** TASK DETAILS **
Start at the line containing "ordered Ge1.5Si1.5N4 in C2" and transcribe every line exactly through the end of the records below, and only those lines.
##### PROVIDED ENTRIES #####
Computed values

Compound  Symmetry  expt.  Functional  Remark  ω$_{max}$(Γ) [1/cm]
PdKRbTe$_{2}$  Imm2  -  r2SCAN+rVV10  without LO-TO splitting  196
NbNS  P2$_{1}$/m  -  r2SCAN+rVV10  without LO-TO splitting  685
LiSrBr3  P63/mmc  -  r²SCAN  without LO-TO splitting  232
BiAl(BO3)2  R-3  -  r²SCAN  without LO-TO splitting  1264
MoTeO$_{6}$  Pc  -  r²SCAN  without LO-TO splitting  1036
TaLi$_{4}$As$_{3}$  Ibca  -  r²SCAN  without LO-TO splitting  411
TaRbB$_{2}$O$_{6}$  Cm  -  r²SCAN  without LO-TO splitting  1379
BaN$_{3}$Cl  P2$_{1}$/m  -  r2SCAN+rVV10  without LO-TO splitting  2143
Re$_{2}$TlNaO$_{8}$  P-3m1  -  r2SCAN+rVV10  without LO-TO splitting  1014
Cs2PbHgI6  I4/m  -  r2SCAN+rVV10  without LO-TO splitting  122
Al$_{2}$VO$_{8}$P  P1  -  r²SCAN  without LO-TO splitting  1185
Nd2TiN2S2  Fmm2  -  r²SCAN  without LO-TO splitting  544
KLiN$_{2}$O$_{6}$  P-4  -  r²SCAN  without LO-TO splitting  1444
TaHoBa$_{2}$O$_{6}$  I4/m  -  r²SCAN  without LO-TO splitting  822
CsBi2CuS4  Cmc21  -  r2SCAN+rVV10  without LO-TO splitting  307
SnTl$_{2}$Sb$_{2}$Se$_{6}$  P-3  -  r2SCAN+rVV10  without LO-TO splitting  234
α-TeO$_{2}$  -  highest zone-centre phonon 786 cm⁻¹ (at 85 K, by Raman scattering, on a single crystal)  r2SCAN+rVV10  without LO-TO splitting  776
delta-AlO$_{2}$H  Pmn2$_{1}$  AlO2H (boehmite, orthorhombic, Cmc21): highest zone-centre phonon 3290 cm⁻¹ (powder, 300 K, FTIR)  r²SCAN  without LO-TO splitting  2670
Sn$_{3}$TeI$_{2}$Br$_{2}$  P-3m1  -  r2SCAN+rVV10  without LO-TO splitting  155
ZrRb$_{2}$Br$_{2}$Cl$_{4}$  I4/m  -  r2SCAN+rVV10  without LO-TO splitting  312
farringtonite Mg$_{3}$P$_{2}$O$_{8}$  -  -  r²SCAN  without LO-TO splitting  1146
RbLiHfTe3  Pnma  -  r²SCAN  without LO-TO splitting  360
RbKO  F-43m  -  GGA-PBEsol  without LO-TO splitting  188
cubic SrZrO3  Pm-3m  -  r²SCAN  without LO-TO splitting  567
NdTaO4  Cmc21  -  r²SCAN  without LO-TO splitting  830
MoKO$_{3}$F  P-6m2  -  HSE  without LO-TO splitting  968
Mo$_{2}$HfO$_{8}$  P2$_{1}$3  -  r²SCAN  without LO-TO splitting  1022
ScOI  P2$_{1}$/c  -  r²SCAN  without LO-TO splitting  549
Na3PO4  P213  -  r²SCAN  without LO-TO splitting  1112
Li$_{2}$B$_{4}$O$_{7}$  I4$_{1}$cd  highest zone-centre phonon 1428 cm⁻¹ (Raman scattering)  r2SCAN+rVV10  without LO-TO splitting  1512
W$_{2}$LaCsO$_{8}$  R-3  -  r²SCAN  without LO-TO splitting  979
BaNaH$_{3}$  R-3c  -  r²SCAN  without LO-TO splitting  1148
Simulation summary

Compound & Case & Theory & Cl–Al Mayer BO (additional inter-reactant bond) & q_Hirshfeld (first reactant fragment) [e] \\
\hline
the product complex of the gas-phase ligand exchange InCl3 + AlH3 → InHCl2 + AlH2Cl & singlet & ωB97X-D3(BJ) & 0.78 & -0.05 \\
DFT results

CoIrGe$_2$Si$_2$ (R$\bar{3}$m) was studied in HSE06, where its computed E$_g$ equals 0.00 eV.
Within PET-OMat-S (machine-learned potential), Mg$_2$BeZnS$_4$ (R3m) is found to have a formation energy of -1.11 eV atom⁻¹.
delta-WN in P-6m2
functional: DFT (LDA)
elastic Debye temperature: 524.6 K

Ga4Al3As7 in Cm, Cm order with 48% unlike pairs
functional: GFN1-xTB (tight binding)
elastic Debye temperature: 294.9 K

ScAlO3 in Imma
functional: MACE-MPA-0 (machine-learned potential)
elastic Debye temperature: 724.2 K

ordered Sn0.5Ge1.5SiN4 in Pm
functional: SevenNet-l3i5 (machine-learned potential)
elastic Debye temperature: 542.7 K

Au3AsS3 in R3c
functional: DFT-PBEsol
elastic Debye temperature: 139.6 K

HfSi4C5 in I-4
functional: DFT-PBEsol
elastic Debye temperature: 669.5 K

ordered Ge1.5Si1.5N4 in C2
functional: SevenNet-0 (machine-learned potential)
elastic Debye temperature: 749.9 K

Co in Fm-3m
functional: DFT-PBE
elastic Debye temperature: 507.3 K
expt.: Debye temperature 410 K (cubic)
#####
** ANSWER FOR THIS EXERCISE **
ordered Ge1.5Si1.5N4 in C2
functional: SevenNet-0 (machine-learned potential)
elastic Debye temperature: 749.9 K

Co in Fm-3m
functional: DFT-PBE
elastic Debye temperature: 507.3 K
expt.: Debye temperature 410 K (cubic)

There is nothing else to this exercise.